Against U.S. law to use the military to police civilian populations? No problem.
Most civilian police agencies are barely distinguishable these days from military units.
All that differentiates most police departments from U.S. military services these days is that local cops don't yet have fighter jets, bombers or war ships.
Armaments and force-protection tactics are nearly identical. Devotion to mission (violently subduing suspects) is primary. Public safety too often is secondary. Any mission cops engage in -- even serving warrants for relatively minor violations, for example -- is deemed more important than any harm that might result....kicking in the door at the wrong house, for example, or mistakenly shooting the occupants...or violently throwing innocent bystanders to the ground in "clear and hold" type actions.
Mistakes are tolerated because get-tough politicians, including lots of judges, don't want to be seen as being weak on crime. None of them appear to worry they'll be accused of being weak on civil liberties. So, as I recently heard an off-duty policeman tell his companions at a sports bar, even if the cops screw you over, who are you going to complain to?
The Constitution has lost its footing.

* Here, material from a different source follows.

0.6667, 0.522], ["C", 0.835, 0.9991, 0.5213], ["C", 0.6662, 0.1651, 0.5198], ["C", 0.8319, 0.5, 0.5202], ["C", 0.0027, 0.8346, 0.5214], ["C", 0.9962, 0.3309, 0.5206], ["Si", 0.1672, 0.6675, 0.4831], ["Si", 0.3322, 0.0005, 0.4828], ["Si", 0.1676, 0.1676, 0.4848], ["Si", 0.3336, 0.4994, 0.4846], ["Si", 0.5002, 0.8312, 0.4834], ["Si", 0.5004, 0.3345, 0.4844], ["Si", 0.6675, 0.6671, 0.485], ["Si", 0.8339, 0.9991, 0.4846], ["Si", 0.6668, 0.1667, 0.4829], ["Si", 0.8319, 0.5006, 0.4832], ["Si", 0.9999, 0.8338, 0.4847], ["Si", 0.9997, 0.3318, 0.4833], ["C", 0.1667, 0.5, 0.4716], ["C", 0.3333, 0.8333, 0.4716], ["C", 0.1667, 1.0, 0.4716], ["C", 0.3333, 0.3333, 0.4716], ["C", 0.5, 0.6667, 0.4716], ["C", 0.5, 0.1667, 0.4716], ["C", 0.6667, 0.5, 0.4716], ["C", 0.8333, 0.8333, 0.4716], ["C", 0.6667, 1.0, 0.4716], ["C", 0.8333, 0.3333, 0.4716], ["C", 0.0, 0.6667, 0.4716], ["C", 0.0, 0.1667, 0.4716], ["Si", 0.1667, 0.5, 0.4348], ["Si", 0.3333, 0.8333, 0.4348], ["Si", 0.1667, 1.0, 0.4348], ["Si", 0.3333, 0.3333, 0.4348], ["Si", 0.5, 0.6667, 0.4348], ["Si", 0.5, 0.1667, 0.4348], ["Si", 0.6667, 0.5, 0.4348], ["Si", 0.8333, 0.8333, 0.4348], ["Si", 0.6667, 1.0, 0.4348], ["Si", 0.8333, 0.3333, 0.4348], ["Si", 0.0, 0.6667, 0.4348], ["Si", 0.0, 0.1667, 0.4348], ["C", 0.1667, 0.6667, 0.4225], ["C", 0.3333, 0.0, 0.4225], ["C", 0.1667, 0.1667, 0.4225], ["C", 0.3333, 0.5, 0.4225], ["C", 0.5, 0.8333, 0.4225], ["C", 0.5, 0.3333, 0.4225], ["C", 0.6667, 0.6667, 0.4225], ["C", 0.8333, 0.0, 0.4225], ["C", 0.6667, 0.1667, 0.4225], ["C", 0.8333, 0.5, 0.4225], ["C", 0.0, 0.8333, 0.4225], ["C", 0.0, 0.3333, 0.4225], ["Si", 0.1667, 0.6667, 0.3858], ["Si", 0.3333, 0.0, 0.3858], ["Si", 0.1667, 0.1667, 0.3858], ["Si", 0.3333, 0.5, 0.3858], ["Si", 0.5, 0.8333, 0.3858], ["Si", 0.5, 0.3333, 0.3858], ["Si", 0.6667, 0.6667, 0.3858], ["Si", 0.8333, 0.0, 0.3858], ["Si", 0.6667, 0.1667, 0.3858], ["Si", 0.8333, 0.5, 0.3858], ["Si", 0.0, 0.8333, 0.3858], ["Si", 0.0, 0.3333, 0.3858], ["C", 1.0, 0.5, 0.3737], ["C", 0.1667, 0.8333, 0.3737], ["C", 0.0, 0.0, 0.3737], ["C", 0.1667, 0.3333, 0.3737], ["C", 0.3333, 0.6667, 0.3737], ["C", 0.3333, 0.1667, 0.3737], ["C", 0.5, 0.5, 0.3737], ["C", 0.6667, 0.8333, 0.3737], ["C", 0.5, 1.0, 0.3737], ["C", 0.6667, 0.3333, 0.3737], ["C", 0.8333, 0.6667, 0.3737], ["C", 0.8333, 0.1667, 0.3737], ["Si", 1.0, 0.5, 0.3369], ["Si", 0.1667, 0.8333, 0.3369], ["Si", 0.0, 0.0, 0.3369], ["Si", 0.1667, 0.3333, 0.3369], ["Si", 0.3333, 0.6667, 0.3369], ["Si", 0.3333, 0.1667, 0.3369], ["Si", 0.5, 0.5, 0.3369], ["Si", 0.6667, 0.8333, 0.3369], ["Si", 0.5, 1.0, 0.3369], ["Si", 0.6667, 0.3333, 0.3369], ["Si", 0.8333, 0.6667, 0.3369], ["Si", 0.8333, 0.1667, 0.3369], ["C", 0.1667, 0.6667, 0.3246], ["C", 0.3333, 0.0, 0.3246], ["C", 0.1667, 0.1667, 0.3246], ["C", 0.3333, 0.5, 0.3246], ["C", 0.5, 0.8333, 0.3246], ["C", 0.5, 0.3333, 0.3246], ["C", 0.6667, 0.6667, 0.3246], ["C", 0.8333, 0.0, 0.3246], ["C", 0.6667, 0.1667, 0.3246], ["C", 0.8333, 0.5, 0.3246], ["C", 0.0, 0.8333, 0.3246], ["C", 0.0, 0.3333, 0.3246], ["H", 0.1667, 0.6667, 0.3038], ["H", 0.3333, 0.0, 0.3038], ["H", 0.1667, 0.1667, 0.3038], ["H", 0.3333, 0.5, 0.3038], ["H", 0.5, 0.8333, 0.3038], ["H", 0.5, 0.3333, 0.3038], ["H", 0.6667, 0.6667, 0.3038], ["H", 0.8333, 0.0, 0.3038], ["H", 0.6667, 0.1667, 0.3038], ["H", 0.8333, 0.5, 0.3038], ["H", 0.0, 0.8333, 0.3038], ["H", 0.0, 0.3333, 0.3038], ["Si", 0.0011, 0.5057, 0.0002], ["Si", 0.1668, 0.8363, 0.9975], ["Si", 0.9923, 0.0001, 0.9988], ["Si", 0.1646, 0.3326, 0.0088], ["Si", 0.3307, 0.6657, 0.9977], ["Si", 0.3307, 0.1681, 0.9972], ["Si", 0.5012, 0.496, 0.9987], ["Si", 0.6665, 0.8317, 0.9983], ["Si", 0.5017, 0.0025, 0.9965], ["Si", 0.6684, 0.3375, 0.9992], ["Si", 0.835, 0.6685, 0.0085], ["Si", 0.8331, 0.1669, 0.0003], ["C", 0.1675, 0.67, 0.0115], ["C", 0.3333, 0.0024, 0.0102], ["C", 0.1636, 0.1644, 0.0121], ["C", 0.3347, 0.5002, 0.0119], ["C", 0.4988, 0.8325, 0.0103], ["C", 0.4984, 0.3313, 0.0116], ["C", 0.6648, 0.6646, 0.0124], ["C", 0.8296, 0.9996, 0.0124], ["C", 0.6674, 0.1692, 0.0114], ["C", 0.8345, 0.5012, 0.0135], ["C", 0.0012, 0.8372, 0.0121], ["C", 0.9989, 0.3367, 0.0129], ["Si", 0.1678, 0.6685, 0.0481], ["Si", 0.3345, 0.0006, 0.0474], ["Si", 0.1663, 0.1653, 0.0493], ["Si", 0.3344, 0.5007, 0.0493], ["Si", 0.4996, 0.8343, 0.0475], ["Si", 0.4994, 0.3317, 0.0481], ["Si", 0.6656, 0.666, 0.0495], ["Si", 0.8316, 0.9995, 0.0485], ["Si", 0.6652, 0.1658, 0.0481], ["Si", 0.8334, 0.4996, 0.05], ["Si", 0.001, 0.8346, 0.0493], ["Si", 0.9992, 0.334, 0.0499], ["C", 0.1667, 0.5, 0.0611], ["C", 0.3333, 0.8333, 0.0611], ["C", 0.1667, 1.0, 0.0611], ["C", 0.3333, 0.3333, 0.0611], ["C", 0.5, 0.6667, 0.0611], ["C", 0.5, 0.1667, 0.0611],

Even the president and attorney general seem to have more respect for toilet paper than that tired old document written centuries ago by men who never had to concern themselves with "islamo facists."
Local cops don't yet have sentencing guidelines like the ones federal cops use to coerce confessions. "Confess and get probation or piss us off by making us take you to trial and you're looking at 30 years." And the state courts haven't yet been as eager to write local cops a blank check. But one by one, checks and restraints on "law enforcement" are being stripped away.
More cases will be disposed of through "plea agreements." Trials, which are expensive, time consuming and require the preparation of cases capable of withstanding scrutiny, will continue to give way to highly leveraged "plea negotiations."
The sad, steady march toward a police state continues.